By Aaron Gadiel, Partner
The NSW Land and Environment Court has handed down a new decision that clarifies how land can be dedicated to a local council — without a planning agreement —as part of a development application.
Since the inception of the modern planning system, drainage reserves, public reserves and public roads have been dedicated to local councils, as a matter of course, as part of the process of registering a plan of subdivision.
This longstanding practice was called into question by a decision of the Land and Environment Court in December 2021, known as L & G Management Pty Ltd v Council of the City of Sydney  NSWLEC 149. A new decision, handed down last month, helps clarify the situation.
The decision in L&G Management
In L & G Management, the Court was dealing with a development application that sought to take advantage of a floor space ratio incentive in a local environmental plan. A prerequisite for the availability of the extra gross floor area was the provision of ‘community infrastructure’. (The site in question was at Green Square, but similar clauses appear in Burwood, Penrith, Randwick and Warringah local environmental plans.)
‘Community infrastructure’ was defined to include development for the purposes of public roads (among other things).
In L & G Management, the developer proposed to provide a public road by providing land for the purposes of footpath widening along the Botany Road frontage of the site. However, the local council argued that the only lawful means by which the footpath could be dedicated to the local council (as a public road) was via a planning agreement.
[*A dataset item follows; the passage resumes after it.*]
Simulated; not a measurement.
{"formula": "Gd4IrCd", "space_group": "F-43m", "property": "orbital make-up of the electronic states", "method": {"name": "r²SCAN, with Löwdin's projections of the states", "program": "our DFT code", "known_error": "In our tests on 61 crystals, our DFT code and VASP agreed within 0.05 eV on a centre and 1 point on a share nine times in ten, but another choice of orbitals often changes a share by 10 to 60% of itself, and typically moves a centre by 0.1 eV, or by 0.3 for an early metal's d and 0.7 for a metal's p."}, "notes": ["Our DFT code projects the states on free atoms' orbitals, made orthogonal by Löwdin's method, and our own script averages over energy, so counts and shares are approximate.", "A shell's centre is the mean energy of the middle 80% of its filled states, over all its element's atoms, and its marks are the means around their 10% and 90% points. Its count includes its share of the bonds, so a formally empty shell has one too.", "In our tests against measurement (in arXiv:1505.05245 and arXiv:2007.11150), r²SCAN put the d states of Zn and Cd 1.6 to 3.2 eV too high.", "r²SCAN puts Gd's filled 4f states about 3 eV too high, and its empty ones too low.", "Energies are from the Fermi level, and states are counted down to −12 eV, or −17 for Gd 5d and Cd 4d. A shell may have gaps between its marks, so its centre is a mean and needn't be a level. Weight in a distant band can pull a mark far out, and the centre too.", "Densities of states are of both spins, and are converged to about 5%, except beside narrow peaks and in dips. Those at the Fermi level are averaged over about 0.1 eV, so beside a steep edge they take in its tail.", "The rest of the states lies in shells that aren't named, such as most elements' outer s, or in no orbital, as between the atoms. Most metals' empty p shells aren't projected on, so their neighbours' counts and shares take in part of that weight.", "The d shell of Gd is wide enough to take in part of the neighbours' states, so its weight in the filled states and at the Fermi level can be too high.", "These states are calculated without spin–orbit coupling, which would split Gd 4f and Ir 5d.", "The remaining notes are on the crystal's structure and ground state.", "r²SCAN can choose the wrong magnetic order in a metal."], "caution": "The crystal's structure or ground state is in some doubt; see the notes after the results.", "values": {"filled_shells": {"Gd 5d": {"electrons_per_atom": 2.2, "centre_eV": -1.64, "lower_mark_eV": -3.7, "upper_mark_eV": -0.3}, "Gd 4f": {"electrons_per_atom": 7.0, "centre_eV": -5.39, "lower_mark_eV": -5.7, "upper_mark_eV": -5.1}, "Ir 5d": {"electrons_per_atom": 8.0, "centre_eV": -2.78, "lower_mark_eV": -3.4, "upper_mark_eV": -1.9}, "Cd 4d": {"electrons_per_atom": 9.9, "centre_eV": -8.83, "lower_mark_eV": -9.1, "upper_mark_eV": -8.5}}, "states_at_the_fermi_level_per_eV_per_atom": 0.52, "mean_states_per_eV_per_atom_in_ranges_from_the_fermi_level": {"−1.5 to 0 eV": 0.76, "−0.3 to 0 eV": 0.77, "0 to 0.3 eV": 0.57, "0 to 1.5 eV": 1.52}, "shares_at_the_fermi_level_percent": {"Gd 5d": 74, "Ir 5d": 4, "Gd 4f": 3, "the rest": 19}, "states_at_the_fermi_level_per_eV_per_atom_of_its_element": {"Gd 5d": 0.58, "Gd 4f": 0.02, "Ir 5d": 0.12, "Cd 4d": 0.01}}, "structure": {"cell": {"a": 13.733}, "sites": [["Gd", "16e", 0.098, 0.098, 0.098], ["Gd", "24f", 0.3115, 0, 0], ["Gd", "24g", 0.5594, 0.25, 0.25], ["Ir", "16e", 0.8911, 0.8911, 0.8911], ["Cd", "16e", 0.3295, 0.3295, 0.3295]], "relaxed_in": "r²SCAN", "starting_structure": "a calculated one from the Open Quantum Materials Database"}, "ground_state": {"method": "r²SCAN", "program": "our DFT code", "energy_above_hull_meV_per_atom": 0, "magnetic_order": "ferrimagnetic", "kind_of_order_is_decided_in_this_method": false}, "notes_on_the_results": {"notes": ["Within 1.5 eV of the Fermi level the density of states, per eV and atom and averaged over about 0.1 eV, is highest (6.84) at the upper end of that range. Within 1.5 eV of the Fermi level it is lowest (0.48) at +0.10 eV.", "The remaining notes are on the crystal's structure and ground state.", "The magnetic order is undecided, since the lowest states are too close to rank with confidence.", "In its magnetic order, a distortion strains the crystal by up to 0.7% and shifts atoms by up to 0.05 Å, which is averaged out in the structure that is given."]}, "run_times": {"this_property": ["Our DFT code, r²SCAN single point with density of states (24 atoms, 5×5×5 k-mesh, 9×9×9 k-mesh for the density of states, spin-polarised): 22 min on 16 vCPUs (AMD EPYC)."]}}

The local council and the developer had not agreed on a planning agreement for the development (despite the developer having made offers to enter into a planning agreement, which included dedication of the land to Council). For this reason, the local council said that there was no legal power for the development application to be approved.
The Court accepted the local council’s argument . It said that the sole legal basis to require development contributions (that comprised the dedication of land free of cost) was contained in:
- ‘section 7.11. of the Environmental Planning and Assessment Act 1979 (the EP&A Act); and
- the planning agreement regime — when an applicant has offered to enter into a planning agreement.
The Court also did not accept the developer’s alternative argument that a development consent condition could be imposed requiring a plan of subdivision to be registered for the purpose of conveying the dedication of land for the public road, in the absence of an offer to enter into a planning agreement.
This decision created two difficulties.
Firstly, it increased the leverage of local councils in discussions about development applications — where the applicant was reliant on ‘community infrastructure’ provisions of this kind. This is because, if the local council did not like the development (perhaps unreasonably) it could say that it would refuse to enter into a planning agreement. The council could then argue that the incentive provisions for extra floor space would simply not be legally available in any merit appeal to the Land and Environment Court. (The Court does not have the power to force a local council to enter into a planning agreement, even when there is a merit appeal for a related development application.)
Secondly, it created uncertainty as to whether the age-old practice of extending the urban footprint was lawful. Almost every day, development consents are granted for plans of subdivision that create (and dedicate on registration) new public roads, public reserves and drainage reserves. Since this decision, we have found that some local councils (when it suits them) insist that a plan of subdivision (which provides for the dedication of land) cannot proceed unless the developer also enters into a planning agreement. As many developers will know, a planning agreement can often include (at the insistence of a local council) unreasonable requirements. Once a developer is forced into a planning agreement pathway, they will often find the delay caused by — and the terms of — the planning agreement very expensive.
The decision in Urban Apartments
The situation has now been clarified by a decision of the Court handed-down last month.
In Urban Apartments Pty Ltd v Penrith City Council  NSWLEC 1094 the developer was also seeking to take advantage of incentive provisions in a local environmental plan that would have permitted extra gross floor area. As in L & G Management, the extra gross floor area was only available if ‘community infrastructure’ was provided. The developer sought to provide community infrastructure by way of a new public road and a recreation area. There was no offer to enter into a planning agreement.
In Urban Apartments the Court accepted that land could be dedicated as a public road, on the registration of a plan of subdivision, under section 9 of the Roads Act 1993. This means that a development application for a subdivision could put forward the dedication of land as a public road, provided that the draft plan of subdivision bore a statement of intention to dedicate specified land as a public road. A planning agreement (or a development contribution condition under ‘section 7.11’) was not required.
In our view, this also means that the dedication of land as public reserves and drainage reserves can be effected in the same way — under section 49 of the Local Government Act 1993. This provision operates in a very similar way to section 9 of the Roads Act 1993.
The bottom line
There has been a period of uncertainty since December 2021. Local government has (in some circumstances) been saying that a planning agreement was required for unexceptional land dedications as part of a subdivision.
Local government may have also perceived that it had a greater ability to block developers from a genuine merit review of development applications that involve the dedication of land (because of a supposed requirement that a planning agreement must be entered into).
However, the decision in Urban Apartments clarifies that long-standing arrangements for the opening of public roads (and therefore, by inference, the dedication of public reserves and drainage reserves) continue to be available without the need for a planning agreement.